TASK TO COMPLETE: According to the text on the development of the transistor, where did the input and output contacts apparently need to be placed?

TEXT SHOWN:
The key to the development of the transistor was the further understanding
of the process of the electron mobility in a semiconductor. It was realized
that if there was some way to control the flow of the electrons from the
emitter to the collector, one could build an amplifier. For instance, if you
placed contacts on either side of a single type of crystal the current would
not flow through it. However if a third contact could then "inject"
electrons or holes into the material, the current would flow.
Actually doing this appeared to be very difficult. If the crystal were of
any reasonable size, the amount of electrons (or holes) supplied would have
to be very large – making it less than useful as an amplifier because
it would require a large current to start with. That said, the whole idea of
the crystal diode was that the crystal itself could provide the electrons
over a very small distance. The key appeared to be to place the input and
output contacts very close together on the surface of the crystal.
Brattain started working on building such a device, and tantalizing hints of
amplification continued to appear as the team worked on the problem. One day
the system would work and the next it wouldn't. In one instance a
non-working system started working when placed in water. The two eventually
developed a new branch of quantum mechanics known as surface physics to
account for the behaviour.
Essentially the electrons in any one piece of the crystal would migrate
about due to nearby charges. Electrons in the emitters, or the "holes" in
the collectors, would cluster at the surface of the crystal where they could
find their opposite charge "floating around" in the air (or water). Yet they
could be pushed away from the surface from any other location with the
application of a small amount of charge. So instead of needing a large
supply of electrons, a very small number in the right place would do the
Their understanding solved the problem of needing a very small control area
to some degree. Instead of needing two separate semiconductors connected by
a common, but tiny, region, a single larger surface would serve. The emitter
and collector would both be placed very close together on one side, with the
control lead on the other. When current was applied to the control lead, the
electrons or holes would be pushed out, right across the entire block of
semiconductor, and collect on the far surface. As long as the emitter and
collector were very close together, this should allow enough electrons or
holes between them to allow conduction to start.

DATA SUPPLIED:
Computed values

We ran HSE06 hybrid DFT on Lu2SbO3Br3 (C2/m) and found that its theoretical Eg^dir is 3.86 eV. When Na3CrO3N (Pmn21) is calculated with DFT (PBE), the theoretical Eg^dir is 2.60 eV. When ordered Mg0.75Zn0.25S (P-43m) is calculated with HSE06 hybrid DFT, the theoretical Eg^dir is 4.08 eV, the theoretical density is 2.51 g cm⁻³ and the signed distance to the hull of all other phases (positive above) is 25 meV atom⁻¹. When Mg2SeI2 (P-3m1) is calculated with HSE06 hybrid DFT, the theoretical Eg^dir is 3.82 eV. When K3Al2F9 (P4/mmm) is calculated with HSE06 hybrid DFT, the theoretical Eg^dir is 7.62 eV. Experimentally, PbWO4 (I41/a) has an optical gap of 4.3 eV (exciton peak from polarized reflectivity). Experimentally, PbWO4 (stolzite, I41/a) has a density of 8.4 g/cm³ (calculated from X-ray cell). We ran r2SCANh on PbWO4 (Cmc21) and found that its theoretical Eg^dir is 2.79 eV and its theoretical density is 9.12 g cm⁻³. We ran HSE06 hybrid DFT on Rb2GeS3 (C2/m) and found that its theoretical Eg^dir is 3.48 eV. We ran HSE06 hybrid DFT on KLuTiO4 (P4/nmm) and found that its theoretical Eg^dir is 3.77 eV, its theoretical density is 5.74 g cm⁻³ and its signed distance to the hull of all other phases (positive above) is 12 meV atom⁻¹. We ran HSE06 hybrid DFT on Li4SrP2 (R-3m) and found that its theoretical Eg^dir is 2.47 eV. When BiNiReO6 (P312) is calculated with r2SCAN+U, the theoretical Eg^dir is 1.30 eV. We ran HSE06 hybrid DFT on KTaSe3 (R3m) and found that its theoretical Eg^dir is 1.71 eV. When LiYTe2 (R-3m) is calculated with HSE06 hybrid DFT, the theoretical Eg^dir is 2.88 eV.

## Au1 Pd3 Te8 in C2/m, monoclinic, neutral V_{Pd} (site 2 of 2), 36-atom host supercell
mBEEF results
density of states within about 0.4 eV of the Fermi level: 0.497 states/eV per atom

## Ga2 Nb1 Pt9 in P4/mmm, tetragonal, Cd_{Ga}, sublattice concentration 1/4
HSEsol results
density of states within about 0.4 eV of the Fermi level: 0.384 states/eV per atom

EXERCISE SOLUTION: Very close together on the surface of the crystal.